Australia’s strong coffee culture was developed by the many thousands of migrants and refugees who started arriving here in large numbers after the Second World War, although its Australian pioneer was Russian Ivan Repin who arrived in Australia in 1925 after escaping the Russian Revolution in 1917.
Repin had several shops in Sydney and brought some of the culture and sophistication of what had been his home in St Petersburg down under in an Australian equivalent of the famous Russian Tea Room on West 57th Street, Manhattan.

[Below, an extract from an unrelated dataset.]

2.095", "Ga -0.001 4.007 2.095", "As 2.012 0.000 3.533", "As 6.020 4.007 3.533", "As 6.001 0.000 3.533", "As 1.994 4.007 3.533", "Ga 2.003 2.004 4.950", "Ga 6.010 6.011 4.950", "Ga 2.003 6.011 4.950", "Ga 6.011 2.004 4.950", "As 4.007 2.006 6.367", "As 0.000 6.014 6.367", "As 4.007 6.008 6.367", "As 0.000 2.001 6.367", "Ga 0.000 0.000 7.786", "Ga 4.007 4.007 7.786", "Ga 4.007 0.000 7.781", "Ga -0.001 4.007 7.781", "As 2.004 0.000 9.200", "As 6.011 4.007 9.201", "As 6.010 0.000 9.201", "As 2.002 4.007 9.201", "Ga 2.003 2.003 10.618", "Ga 6.010 6.011 10.617", "Ga 2.003 6.011 10.617", "Ga 6.011 2.004 10.618", "As 4.007 2.003 12.034", "As 0.000 6.011 12.034", "As 4.007 6.010 12.034", "As 0.000 2.003 12.034", "Ga 0.000 0.000 13.451", "Ga 4.007 4.007 13.451", "Ga 4.007 -0.001 13.451", "Ga 0.000 4.007 13.451", "As 2.003 -0.001 14.868", "As 6.010 4.007 14.868", "As 6.011 0.000 14.868", "As 2.004 4.007 14.868", "Ga 2.003 2.003 16.285", "Ga 6.011 6.011 16.285", "Ga 2.003 6.010 16.285", "Ga 6.011 2.003 16.285", "As 4.007 2.002 17.702", "As 0.000 6.009 17.702", "As 4.007 6.011 17.702", "As 0.000 2.004 17.702", "Ga 0.000 -0.001 19.116", "Ga 4.007 4.007 19.117", "Ga 4.007 -0.001 19.121", "Ga 0.000 4.006 19.121", "As 2.001 -0.001 20.536", "As 6.008 4.007 20.536", "As 6.013 -0.001 20.536", "As 2.006 4.006 20.536", "Ga 2.003 2.003 21.953", "Ga 6.011 6.010 21.953", "Ga 2.003 6.010 21.952", "Ga 6.010 2.003 21.953", "As 4.007 1.994 23.369", "As -0.001 6.001 23.369", "As 4.007 6.020 23.369", "As -0.001 2.012 23.369", "Ga -0.001 -0.001 24.765", "Ga 4.007 4.007 24.765", "Ga 4.006 0.000 24.808", "Ga -0.001 4.007 24.808", "As 1.979 0.000 26.203", "As 5.986 4.007 26.203", "As 6.034 -0.001 26.203", "As 2.027 4.007 26.203", "Ga 2.003 2.003 27.622", "Ga 6.010 6.011 27.622", "Ga 2.002 6.011 27.622", "Ga 6.010 2.003 27.622", "As 4.006 1.900 29.031", "As -0.001 5.907 29.031", "As 4.006 6.116 29.031", "As -0.001 2.108 29.031", "In -0.002 0.000 30.529", "In 4.005 4.008 30.529", "Ga 4.006 0.001 30.583", "Ga -0.002 4.008 30.583", "As 2.067 0.001 32.084", "As 6.074 4.008 32.084", "As 5.945 0.001 32.084", "As 1.937 4.008 32.084", "Ga 2.002 2.005 33.498", "Ga 6.009 6.012 33.498", "Ga 2.002 6.012 33.497", "Ga 6.009 2.004 33.498", "As 4.006 1.923 34.911", "As -0.002 5.930 34.911", "As 4.005 6.093 34.911", "As -0.002 2.086 34.911", "In -0.001 0.001 36.434", "In 4.006 4.009 36.435", "Ga 4.006 0.001 36.441", "Ga -0.002 4.008 36.442", "As 2.079 0.001 37.966", "As 6.086 4.008 37.966", "As 5.934 0.001 37.965", "As 1.926 4.008 37.966", "Ga 2.003 2.005 39.379", "Ga 6.010 6.012 39.380", "Ga 2.002 6.012 39.379", "Ga 6.010 2.004 39.379", "As 4.006 1.927 40.793", "As -0.001 5.934 40.793", "As 4.006 6.090 40.793", "As -0.001 2.083 40.793", "In 0.000 0.001 42.320", "In 4.008 4.008 42.320", "Ga 4.007 0.001 42.320", "Ga 0.000 4.008 42.320", "As 2.081 0.001 43.848", "As 6.089 4.008 43.848", "As 5.933 0.001 43.847", "As 1.925 4.008 43.847", "Ga 2.003 2.005 45.261", "Ga 6.011 6.012 45.262", "Ga 2.003 6.012 45.261", "Ga 6.010 2.004 45.261", "As 4.007 1.928 46.675", "As 0.000 5.936 46.675", "As 4.007 6.088 46.675", "As 0.000 2.080 46.675", "In 0.000 0.001 48.206", "In 4.008 4.008 48.207", "Ga 4.007 0.001 48.199", "Ga 0.000 4.008 48.199", "As 2.085 0.001 49.730", "As 6.093 4.008 49.730", "As 5.930 0.000 49.729", "As 1.923 4.008 49.730", "Ga 2.004 2.004 51.143", "Ga 6.011 6.012 51.143", "Ga 2.004 6.011 51.143", "Ga 6.011 2.004 51.143", "As 4.007 1.939 52.557", "As 0.000 5.947 52.557", "As 4.007 6.076 52.557", "As 0.000 2.068 52.557", "In 0.000 0.000 54.111", "In 4.007 4.007 54.112", "Ga 4.007 0.000 54.058", "Ga 0.000 4.007 54.058", "As 2.108 0.000 55.610", "As 6.115 4.007 55.610", "As 5.906 0.000 55.609", "As 1.899 4.008 55.610", "Ga 2.003 2.004 57.019", "Ga 6.011 6.011 57.019", "Ga 2.003 6.011 57.019", "Ga 6.010 2.004 57.019"], "doped": ["As 4.006 2.028 0.698", "As -0.001 6.036 0.698", "As 4.006 5.988 0.698", "As -0.001 1.981 0.698", "Ga -0.001 0.001 2.143", "Ga 4.007 4.008 2.143", "Ga 4.007 0.000 2.101", "Ga -0.001 4.008 2.101", "As 2.012 -0.001 3.546", "As 6.019 4.006 3.546", "As 6.001 -0.001 3.546", "As 1.994 4.006 3.546", "Ga 2.003 2.002 4.971", "Ga 6.010 6.009 4.971", "Ga 2.003 6.009 4.971", "Ga 6.010 2.002 4.971", "As 4.007 2.002 6.395", "As -0.001 6.010 6.395", "As 4.007 6.004 6.395", "As -0.001 1.997 6.395", "Ga 0.000 -0.005 7.821", "Ga 4.007 4.003 7.822", "Ga 4.007 -0.005 7.817", "Ga 0.000 4.003 7.817", "As 2.004 -0.007 9.243", "As 6.012 4.001 9.243", "As 6.010 -0.007 9.244", "As 2.002 4.001 9.243", "Ga 2.003 1.997 10.667", "Ga 6.012 6.004 10.669", "Ga 2.003 6.004 10.669", "Ga 6.011 1.997 10.667", "As 4.007 1.995 12.090", "As 0.000 6.002 12.095", "As 4.007 6.002 12.092", "As 0.000 1.995 12.092", "Ga 0.000 -0.008 13.519", "Ga 4.007 3.997 13.516", "Ga 4.007 -0.009 13.515", "Ga 0.000 3.996 13.519", "As 2.005 -0.010 14.941", "As 6.009 3.994 14.941", "As 6.009 -0.010 14.941", "As 2.006 3.994 14.941", "Ga 2.008 1.992 16.370", "Ga 6.010 5.999 16.363", "Ga 2.005 5.999 16.363", "Ga 6.007 1.992 16.370", "As 4.007 1.988 17.802", "As 0.000 5.997 17.783", "As 4.007 5.998 17.788", "As 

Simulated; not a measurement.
{"title": "First ligand exchange, on hydroxylated α-Al₂O₃(0001), with 15.3 bridging OH per nm²: SiMe₃(NHSiMe₃) binds at O–H and loses NHSiMe₃ as SiMe₃(NH₂)", "sort": "first ligand exchange", "process": "Steps of this sort occur in a precursor's half-cycle of atomic layer deposition. These molecules and this surface are one of many combinations that were calculated for comparison, and need not be a working process.", "equation": "O–H* + SiMe₃(NHSiMe₃) → O–SiMe₃* + SiMe₃(NH₂)", "notation": "A star marks what is bound to the surface. Me is methyl, NHSiMe₃ is trimethylsilylamido and NH₂ is amido.", "surface": "hydroxylated α-Al₂O₃(0001), with 15.3 bridging OH per nm²", "molecules": ["SiMe₃(NHSiMe₃), hexamethyldisilazane (HMDS)", "SiMe₃(NH₂), aminotrimethylsilane"], "series": [{"series": "on several surfaces: SiMe₃(NHSiMe₃) binds at X–H and loses NHSiMe₃ as SiMe₃(NH₂)", "what_changes": "the surface", "here": "hydroxylated α-Al₂O₃(0001), with 15.3 bridging OH per nm²"}, {"series": "on hydroxylated α-Al₂O₃(0001), with 15.3 bridging OH per nm²: SiMe₃L binds at O–H and loses L as HL", "what_changes": "the ligand L", "here": "NHSiMe₃"}], "method": {"slab": "The slab was cut from the bulk crystal, with 4 Al–O₃–Al layers, of which the lowest is held. Each outer Al was replaced by three H. Its back is bare and relaxed. The cell has r²SCAN+rVV10's own lattice constants. For this record DFT relaxed all but the 35 held atoms of the slab's 154 (Al₄₉H₂₁O₈₄), in a periodic cell of 12.58 by 12.58 Å at 120° (1.37 nm²) that is 25 Å high.", "dft": "Plane-wave PAW DFT in our DFT code, with a cutoff of 540 eV (around which the plane waves fade out), the Γ point alone, Gaussian smearing of 0.01 eV and a dipole correction. Each gas is one molecule in a box, at the same cutoff. Structures were converged on r²SCAN+rVV10's own forces, to 0.03 eV/Å unless a doubt says otherwise, by our optimiser, in which a learned potential only chooses the next point. Each energy is then a single point with a search for lower electronic states, magnetic ones included. The values in HSE06-D3(BJ), rev-vdW-DF2, RPBE and ωB97M-V are such single points on r²SCAN+rVV10's structures, and not those methods' own minima or saddles. RPBE has no dispersion term, so can put a state that dispersion binds, as it does a large adsorbed molecule, far too high.", "search": "Paths were searched with the potential PET-MAD (PET-MAD-S 1.6, learned from r²SCAN without spin), with D3(BJ) added. From 9 choices of reacting atoms it relaxed 224 poses with the bonds half made, tried to climb from 44 of them to saddles, and drove the bonds from 20 other starts, and found 31 paths, repeats included. The choices were of these sorts: at an OH bonded to two Al, with that group's own hydrogen; at an OH bonded to two Al, with the proton of a neighbour, an OH bonded to two Al. A second learned potential made 187 further searches for saddles and relaxed 200 poses of the adsorbed gas. The path that is given began as the second potential's proposal. 5 of the lowest paths were then tried in DFT. The record gives one that runs downhill from the gas if there is one, and otherwise the lowest, preferring those without side reactions. Each saddle has a negative curvature in DFT, and was followed down on both sides. A lower path, or another reaction altogether, may exist. Any barrier between the gas and the path's start wasn't searched for in DFT.", "zero_point_terms": "They are harmonic, from the vibrations of 14 atoms at and around the reacting bonds, with all the others held.", "warnings": "The optimiser's points go through the program's interface for dynamics, which can warn of a trajectory's energy whenever the search jumps to an unrelated structure. A real change of electronic state at a given structure shows against its single point, and is then listed as a doubt."}, "known_errors": ["This sort of step missed our check against measurements. Against 4 measured apparent activation energies, of silanes with silica's OH and of water with Al–CH₃, with zero-point terms added, r²SCAN+rVV10 was off by 0.27 eV on average (31% of their mean size), and too low in 2. On the same structures the error was 0.26 eV (30%) in HSE06-D3(BJ), 0.28 eV (33%)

Today, not only are there coffee shops at almost every suburban centre, but nearly everyone is an expert and has their favourite café. In fact, so important is the once humble cup of coffee in our lives that real estate advertisements will often boast of a residence’s proximity to the much sought after café lifestyle, and there is a group of design and furnishing companies that specialist in café interiors!
Despite the European influence, we tend to prefer our coffee with milk – many varieties of which we ‘invented’. It is a preference we share with Americans.
In Italy – considered by many to be the home of beautiful coffee as well as many other beautiful things – ordering coffee with milk almost automatically tells the barista you’re from Australia or the United States, even if you speak in perfect Italian. And to order a milk based coffee, such as a latte or cappuccino after 10 or 11am is simply crass.
But unlike the US, franchises such as Starbucks and Gloria Jeans have been far less popular in Australia where we prefer our cafés to reflect the local culture, perhaps slightly bohemian, casually chic and certainly somewhere to sit back and spend many enjoyable hours.
Or even work. Walk into almost any café anywhere, and you’ll see people holding work meetings or tapping away at their laptop or tablet computer. Interestingly, even this is not so new: during the Depression, many companies that could no longer afford office accommodation would hold staff meetings at one of Repin’s cafés.
A few years ago it was important for coffee aficionados to know where their coffee came from and what type of bean it was – and so we all flocked to Fair Trade, organic certified coffee, and learned the difference between Arabica and Robusta.
Now, the cafés du jour are those that are boutique and bespoke ventures where the coffee is roasted on the premises.
Although the Italians have laid popular claim to perfecting coffee making, the first coffee tree is thought to have come from Ethiopia.
From there, the plant made its way to the Arabian port of ‘Mocha’ with the first cultivated coffee originating in Yemen (in contrast to salmon fishing if you’ve read the book or seen the film) in the 15th century, from where it was smuggled out by Dutch traders and then spread around the world. It is now one of the most valuable primary products in world trade, providing employment for hundreds of millions of people and accounting for $15.4 billion in worldwide exports in 2010.
Australia also has flourishing coffee plantations, many of which are open for visitors where you can go for a tour around the plants, see how a bean becomes coffee and, of course, take a taste test.
The most prominent locations include two of the nation’s most fertile food bowls - the hinterland behind Cairns around Mareeba and northern NSW.
If you’re in either place these school holidays, drop in and have a look around. And enjoy the coffee.
Did you grab a coffee from your local cafe this morning? What's your favourite type of coffee?